In the medieval world it was customary for map-makers to draw maps with Jerusalem at its centre. In doing so they blended myth and reality. A 1300 Hereford Mappa Mundi, with Jerusalem marked at the centre is an example of just such a map. It made room for the Garden of Eden in the eastern reaches of the circular medieval world. The map was studded with real place names - Rome, Paris, Oxford, Alexandria - and with references to biblical lands stretching to the Red Sea and Arabia. But it was also decorated with images from myths that dominated the medieval mind: unicorns, sphinxes, mandrakes. Myth and reality blended seamlessly until, tragically, renaissance map-makers stripped myth from their world view, even removing the charming decorative heads of wind, cheeks bulging, blowing from the margins of the maps.

Prior to the onslaught of Christianity, Delphi Greece was regarded as the centre of the universe. An ancient tradition told how Zeus dispatched two swift eagles, one from the furthermost West and another from the furthermost East and they flew back towards each other. The birds met at Delphi and there the stone was set. The stone was henceforward known as omphalos, or navel of the world, the exact spot that was believed to be the centre of the earth.
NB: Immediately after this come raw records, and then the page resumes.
Computed values

We ran r2SCAN+rVV10 on Ge2MnSe4 in R-3m and found that its a-axis lattice constant is 3.710 angstrom, its c-axis length is 38.64 angstrom, its density is 5.580 g/cc, its avg. NN distance rNN is 2.556 angstrom, its shortest Ge nearest-neighbour distance is 2.547 angstrom and its maximum distance from Ge to its first-shell neighbors is 2.547 angstrom.
We ran DFT (r2SCAN) on tetragonal Au2ScSb in I4/mmm, no. 139 and found that its a-axis lattice constant is 4.231 angstrom, its c-axis length is 8.901 angstrom, its density is 11.69 g/cc and its avg. NN distance rNN is 2.992 angstrom.
When TiSi (Pnma) is measured, a = 6.55, b = 3.64, c = 4.99 Å (published cell of synthetic TiSi, on the paper's own axes). When unstrained TiSi (Pnma) is measured, the density is 4.32 g/cm³ (X-ray). We ran DFT (r2SCAN) on FeB-type TiSi (+1.6% biaxial strain in the (100) plane) and found that its a-axis lattice constant is 6.421 angstrom, its lattice parameter b is 3.693 angstrom, its c-axis length is 5.067 angstrom, its density is 4.199 g/cc, its avg. NN distance rNN is 2.501 angstrom and its shortest Si nearest-neighbour distance is 2.416 angstrom.
When tetragonal FeTi2H2 in I4/mmm, no. 139 is calculated with DFT (r2SCAN), the a-axis lattice constant is 2.911 angstrom, the c-axis length is 11.05 angstrom, the density is 5.450 g/cc and the avg. NN distance rNN is 2.046 angstrom.
Experiment gives unstrained SnHgCu2S4 (I-42m) a = 5.582, c = 10.893 Å (powder XRD). Experiment gives unstrained SnHgCu2S4 (tetragonal, I-42m) a density of 5.66 g/cm³ (X-ray density). When stannite SnHgCu2S4 (+1% uniaxial strain along [110]) is calculated with DFT (r2SCAN), the a-axis lattice constant is 5.617 angstrom, the c-axis length is 10.85 angstrom, the density is 5.574 g/cc, the avg. NN distance rNN is 2.360 angstrom, the shortest Cu nearest-neighbour distance is 2.309 angstrom and the maximum distance from Cu to its first-shell neighbors is 2.313 angstrom.
When rhombohedral ordered In0.4Al0.6N in R3m, no. 160 (at 20 GPa) is calculated with DFT (r2SCAN), the a-axis lattice constant is 3.146 angstrom, the c-axis length is 39.47 angstrom, the density is 5.605 g/cc, the avg. NN distance rNN is 1.874 angstrom, the shortest Al nearest-neighbour distance is 1.801 angstrom and the maximum distance from Al to its first-shell neighbors is 1.905 angstrom.
We ran DFT (r2SCAN) on Sr2OIBr in Ima2 (-0.75% biaxial strain in the (100) plane) and found that its a-axis lattice constant is 6.403 angstrom, its lattice parameter b is 12.41 angstrom, its c-axis length is 7.535 angstrom, its density is 4.415 g/cc, its avg. NN distance rNN is 2.714 angstrom and its shortest Br nearest-neighbour distance is 3.145 angstrom.
We ran DFT (r2SCAN) on cubic WPbO3 in Pm-3m, no. 221 and found that its a-axis lattice constant is 4.001 angstrom, its density is 11.38 g/cc, its avg. NN distance rNN is 2.166 angstrom and its avg. distance from Pb to its 12 NNs is 2.829 angstrom.
When Sr2As2O2Te3 in C2/m is calculated with DFT (r2SCAN), the a-axis lattice constant is 13.94 angstrom, the lattice parameter b is 4.118 angstrom, the c-axis length is 9.621 angstrom, the density is 5.305 g/cc, the avg. NN distance rNN is 2.322 angstrom and the lattice parameter β (conventional cell) is 123.0 °.
In the lab, unstrained BaS3 (P-421m) shows a density of 3.94 g/cm³. We ran DFT (r2SCAN) on BaS3 in Aea2 (+2.4% uniaxial strain along [010]) and found that its a-axis lattice constant is 6.963 angstrom, its lattice parameter b is 8.837 angstrom, its c-axis length is 7.461 angstrom, its density is 3.378 g/cc, its avg. NN distance rNN is 2.343 angstrom and its shortest Ba nearest-neighbour distance is 3.137 angstrom.
When tetragonal Mo6VTi in P4/mmm, no. 123 is calculated with DFT (r2SCAN), the a-axis lattice constant is 4.419 angstrom, the c-axis length is 6.259 angstrom, the density is 9.162 g/cc and the avg. NN distance rNN is 2.701 angstrom.
When trigonal AlInAsSb in P3m1, no. 156 is calculated with DFT (r2SCAN), the a-axis lattice constant is 4.331 angstrom, the c-axis length is 7.114 angstrom, the density is 4.864 g/cc and the avg. NN distance rNN is 2.564 angstrom.
Measurements on AlSb (zincblende, F-43m) find a density of 4.3 g/cm³ (300 K). We ran DFT (r2SCAN) on wurtzite AlSb and found that its a-axis lattice constant is 4.354 angstrom, its c-axis length is 7.178 angstrom, its density is 4.191 g/cc and its avg. NN distance rNN is 2.672 angstrom.
When triclinic YPSe4 in P-1, no. 2 (at 1.5 GPa) is calculated with HSE06+D3, the a-axis lattice constant is 6.613 angstrom, the lattice parameter b is 6.767 angstrom, the c-axis length is 6.946 angstrom, the density is 4.710 g/cc, the avg. NN distance rNN is 2.291 angstrom and the shortest P nearest-neighbour distance is 2.150 angstrom.
In the lab, unstrained CoSi2 (Fm-3m) shows a density of 4.9 g/cm³ (300 K). In the lab, unstrained CoSi2 (cubic, Fm-3m) shows a = 5.364 Å. We ran DFT (r2SCAN) on fluorite-type CoSi2 (-3% uniaxial strain along [111]) and found that its a-axis lattice constant is 5.292 angstrom, its density is 5.164 g/cc, its avg. NN distance rNN is 2.267 angstrom, its shortest Si nearest-neighbour distance is 2.267 angstrom, its maximum distance from Si to its first-shell neighbors is 2.300 angstrom and its mean transverse normal strain is 0.832 %.
We ran DFT (r2SCAN) on trigonal Al4CuAg in P3m1, no. 156 and found that its a-axis lattice constant is 2.824 angstrom, its c-axis length is 13.36 angstrom, its density is 5.029 g/cc and its avg. NN distance rNN is 2.707 angstrom.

The omphalos, a sacred stone of a vaguely conical shape, was believed to be a dwelling place of the god. The tradition was reinforced by votive gifts, in navel form, which were sent to the Delphic oracle for centuries: one of these was an impressive eagle-adorned omphalos of the fifth century B.C. A later omphalos can be seen in the museum at Delphi.
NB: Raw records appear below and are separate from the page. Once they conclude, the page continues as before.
First-principles data

* rutile SnO2 (P42/mnm), N on O's site next to interstitial H, in its lowest form at each charge: HSE06 (remark: not checked against measurements) change in formation energy at a hydrostatic volume change of -1.5% (charge 0) 71 meV, change in formation energy at a hydrostatic volume change of +1.5% (charge 0) -68 meV, change in formation energy at -2% biaxial strain in the (001) plane (charge 0) 143 meV, change in formation energy at +2% biaxial strain in the (001) plane (charge 0) -122 meV, change in formation energy at -1% strain under uniaxial stress along [100] in the most favourable orientation (charge 0) -11 meV, change in formation energy at +1% strain under uniaxial stress along [100] in the most favourable orientation (charge 0) -38 meV
* GaN, vacant N site, minimum-energy configuration at every charge state: HSE06 (remark: not checked against measurements) change in formation energy at a hydrostatic volume change of -1.5% (charge +1, Fermi level at the valence band top) -22 meV, change in formation energy at a hydrostatic volume change of +1.5% (charge +1, Fermi level at the valence band top) 10 meV, change in formation energy at -2% biaxial strain in the (001) plane (charge +1, Fermi level at the valence band top) -33 meV, change in formation energy at +2% biaxial strain in the (001) plane (charge +1, Fermi level at the valence band top) 67 meV, change in formation energy at -1% strain under uniaxial stress along [100] in the most favourable orientation (charge +1, Fermi level at the valence band top) 36 meV, change in formation energy at +1% strain under uniaxial stress along [100] in the most favourable orientation (charge +1, Fermi level at the valence band top) 29 meV
* 4H-SiC (P63mc), vacancy of C next to interstitial H, in its lowest form at each charge: HSE06 (remark: not checked against measurements) change in formation energy at a hydrostatic volume change of -1.5% (charge +1, Fermi level at the valence band top) 22 meV, change in formation energy at a hydrostatic volume change of +1.5% (charge +1, Fermi level at the valence band top) -29 meV, change in formation energy at -1% strain under uniaxial stress along [100] in the most favourable orientation (charge +1, Fermi level at the valence band top) -49 meV, change in formation energy at +1% strain under uniaxial stress along [100] in the most favourable orientation (charge +1, Fermi level at the valence band top) -1 meV
* beta-Si3N4 (P63/m), interstitial Ti, in its lowest form at each charge: HSE06 (remark: the supercell may bias an open shell's anisotropy; not checked against measurements) change in formation energy at a hydrostatic volume change of -1.5% (charge +1, Fermi level at the valence band top) 68 meV, change in formation energy at a hydrostatic volume change of +1.5% (charge +1, Fermi level at the valence band top) -65 meV, change in formation energy at -2% biaxial strain in the (001) plane (charge +1, Fermi level at the valence band top) 167 meV, change in formation energy at +2% biaxial strain in the (001) plane (charge +1, Fermi level at the valence band top) -126 meV, change in formation energy at -1% strain under uniaxial stress along [100] (charge +1, Fermi level at the valence band top) 30 meV, change in formation energy at +1% strain under uniaxial stress along [100] (charge +1, Fermi level at the valence band top) -13 meV
* InGaZnO4 (P2/m), N on O's site next to Sn on Ga's site, with its cations ordered, in its lowest form at each charge: HSE06 (remark: the supercell may bias an open shell's anisotropy; not checked against measurements) change in formation energy at a hydrostatic volume change of -1.5% (charge +1, Fermi level at the valence band top) 193 meV, change in formation energy at a hydrostatic volume change of +1.5% (charge +1, Fermi level at the valence band top) -187 meV, change in formation energy at -2% biaxial strain in the (001) plane (charge +1, Fermi level at the valence band top) -2 meV, change in formation energy at +2% biaxial strain in the (001) plane (charge +1, Fermi level at the valence band top) 56 meV, change in formation energy at -1% strain under uniaxial stress along [100] (charge +1, Fermi level at the valence band top) 1 meV, change in formation energy at +1% strain under uniaxial stress along [100] (charge +1, Fermi level at the valence band top) 0 meV
* θ-TaN (P-6m2, #187), Mn incorporated on the Ta sublattice: PBEsol (remark: not checked against measurements) change in formation energy at a hydrostatic volume change of -1.5% -104 meV, change in formation energy at a hydrostatic volume change of +1.5% 92 meV, change in formation energy at -2% biaxial strain in the (001) plane -164 meV, change in formation energy at +2% biaxial strain in the (001) plane 72 meV, change in formation energy at -1% strain under uniaxial stress along [100] -23 meV, change in formation energy at +1% strain under uniaxial stress along [100] 18 meV
* AlN, vacant N site complexed with Zn incorporated on the Al sublattice, minimum-energy configuration at every charge state: HSE06 (remark: not checked against measurements) change in formation energy at a hydrostatic volume change of -1.5% (charge +1, Fermi level at the valence band top) 109 meV, change in formation energy at a hydrostatic volume change of +1.5% (charge +1, Fermi level at the valence band top) -117 meV, change in formation energy at -2% biaxial strain in the (001) plane (charge +1, Fermi level at the valence band top) -13 meV, change in formation energy at +2% biaxial strain in the (001) plane (charge +1, Fermi level at the valence band top) -89 meV, change in formation energy at -1% strain under uniaxial stress along [100] in the most favourable orientation (charge +1, Fermi level at the valence band top) -6 meV, change in formation energy at +1% strain under uniaxial stress along [100] in the most favourable orientation (charge +1, Fermi level at the valence band top) -16 meV
* α-Al2O3, vacant O site complexed with Ge incorporated on the Al sublattice, minimum-energy configuration at every charge state: HSE06 (remark: not checked against measurements) change in formation energy at a hydrostatic volume change of -1.5% (charge +1, Fermi level at the valence band top) 27 meV, change in formation energy at a hydrostatic volume change of +1.5% (charge +1, Fermi level at the valence band top) -36 meV, change in formation energy at -2% biaxial strain in the (001) plane (charge +1, Fermi level at the valence band top) 87 meV, change in formation energy at +2% biaxial strain in the (001) plane (charge +1, Fermi level at the valence band top) 65 meV, change in formation energy at -1% strain under uniaxial stress along [100] in the most favourable orientation (charge +1, Fermi level at the valence band top) -20 meV, change in formation energy at +1% strain under uniaxial stress along [100] in the most favourable orientation (charge +1, Fermi level at the valence band top) -30 meV
* hcp Co (P6_3/mmc, #194), Mn at a substitutional site: RPBE (remark: this method missed its lab check) change in formation energy at a hydrostatic volume change of -1.5% 7 meV, change in formation energy at a hydrostatic volume change of +1.5% -11 meV, change in formation energy at -2% biaxial strain in the (001) plane 43 meV, change in formation energy at +2% biaxial strain in the (001) plane -71 meV, change in formation energy at -1% strain under uniaxial stress along [100] 8 meV, change in formation energy at +1% strain under uniaxial stress along [100] -8 meV
* C (Fd-3m), Cd on C's site, in its lowest form at each charge: HSE06 change in formation energy at a hydrostatic volume change of -1.5% (charge 0) 665 meV, change in formation energy at a hydrostatic volume change of +1.5% (charge 0) -649 meV, change in formation energy at -2% biaxial strain in the (001) plane in the most favourable orientation (charge 0) 1369 meV, change in formation energy at +2% biaxial strain in the (001) plane in the most favourable orientation (charge 0) -1630 meV, change in formation energy at -1% strain under uniaxial stress along [110] in the most favourable orientation (charge 0) 333 meV
* rutile GeO2 (P4_2/mnm, #136), H interstitial complexed with N incorporated on the O sublattice, minimum-energy configuration at every charge state: HSE06 (remark: not checked against measurements) change in formation energy at a hydrostatic volume change of -1.5% (charge 0) 79 meV, change in formation energy at a hydrostatic volume change of +1.5% (charge 0) -76 meV, change in formation energy at -2% biaxial strain in the (001) plane (charge 0) 157 meV, change in formation energy at +2% biaxial strain in the (001) plane (charge 0) -127 meV, change in formation energy at -1% strain under uniaxial stress along [100] in the most favourable orientation (charge 0) -15 meV, change in formation energy at +1% strain under uniaxial stress along [100] in the most favourable orientation (charge 0) -53 meV
* anatase TiO2 (I41/amd), Al on Ti's site next to N on O's site, in its lowest form at each charge: HSE06 (remark: not checked against measurements) change in formation energy at a hydrostatic volume change of -1.5% (charge +4, Fermi level at the valence band top) 323 meV, change in formation energy at -2% biaxial strain in the (001) plane (charge +4, Fermi level at the valence band top) 38 meV, change in formation energy at -1% strain under uniaxial stress along [100] in the most favourable orientation (charge +4, Fermi level at the valence band top) -59 meV
* monoclinic ZrO2 (P2_1/c, #14), Pd incorporated on the Zr sublattice, minimum-energy configuration at every charge state: HSE06 (remark: not checked against measurements) change in formation energy at a hydrostatic volume change of -1.5% (charge 0) -37 meV, change in formation energy at a hydrostatic volume change of +1.5% (charge 0) 44 meV, change in formation energy at -2% biaxial strain in the (001) plane (charge 0) -226 meV, change in formation energy at +2% biaxial strain in the (001) plane (charge 0) 182 meV, change in formation energy at -1% strain under uniaxial stress along [100] (charge 0) -3 meV, change in formation energy at +1% strain under uniaxial stress along [100] (charge 0) 5 meV
* monoclinic Ga2O3, Co incorporated on the Ga sublattice, minimum-energy configuration at every charge state: HSE06 (remark: the supercell may bias an open shell's anisotropy; not checked against measurements) change in formation energy at a hydrostatic volume change of -1.5% (charge -1, Fermi level at the valence band top) 66 meV, change in formation energy at a hydrostatic volume change of +1.5% (charge -1, Fermi level at the valence band top) -68 meV, change in formation energy at -2% biaxial strain in the (001) plane (charge -1, Fermi level at the valence band top) 125 meV, change in formation energy at +2% biaxial strain in the (001) plane (charge -1, Fermi level at the valence band top) -252 meV, change in formation energy at -1% strain under uniaxial stress along [100] (charge -1, Fermi level at the valence band top) 14 meV, change in formation energy at +1% strain under uniaxial stress along [100] (charge -1, Fermi level at the valence band top) -17 meV
* wurtzite BeO (P63mc), vacancy of Be, in its lowest form at each charge: HSE06 (remark: not checked against measurements) change in formation energy at a hydrostatic volume change of -1.5% (charge -1, Fermi level at the valence band top) 71 meV, change in formation energy at a hydrostatic volume change of +1.5% (charge -1, Fermi level at the valence band top) -79 meV, change in formation energy at -2% biaxial strain in the (001) plane (charge -1, Fermi level at the valence band top) 238 meV, change in formation energy at +2% biaxial strain in the (001) plane (charge -1, Fermi level at the valence band top) -402 meV, change in formation energy at -1% strain under uniaxial stress along [100] in the most favourable orientation (charge -1, Fermi level at the valence band top) 53 meV, change in formation energy at +1% strain under uniaxial stress along [100] in the most favourable orientation (charge -1, Fermi level at the valence band top) -75 meV
* zinc-blende SiGe (F-43m), Mn on Si's site, an ordered alloy, in its lowest form at each charge: HSE06 (remark: not checked against measurements) change in formation energy at a hydrostatic volume change of -1.5% (charge -1, Fermi level at the valence band top) 59 meV, change in formation energy at a hydrostatic volume change of +1.5% (charge -1, Fermi level at the valence band top) -61 meV, change in formation energy at -2% biaxial strain in the (001) plane in the most favourable orientation (charge -1, Fermi level at the valence band top) -113 meV, change in formation energy at +2% biaxial strain in the (001) plane in the most favourable orientation (charge -1, Fermi level at the valence band top) -428 meV, change in formation energy at +1% strain under uniaxial stress along [110] in the most favourable orientation (charge -1, Fermi level at the valence band top) -101 meV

In 'Women Who Run With The Wolves' Clarissa Pinkola Estes refers to Descansos, a symbol that marks a death (pages 365-366). She speaks of the thousands of deaths that we have each experienced as hopes and dreams are cut off and we take new directions. Making Descansos involves mapping intimate terrain - marking with a cross on a graph the places, starting with infancy, all the way to the present, where parts and pieces of ourselves have died.

Consider the following questions that have been framed in geographical terms.

Where are the boundaries of your body?
Where are your deserts? Your rivers? Cliffs? Mountain Ranges? Cliffs? Caves? Jungles? 
Where are your uncharted lands? Your frontiers?
If someone were to explore the uncharted lands what might they find?
Where are wars and conflicts being fought? Where are your tension spots? Is a passport needed to enter your territory?

Frame questions in a geographical format and make a map of your personal terrain. Get inspired and use tactile images to enhance your map.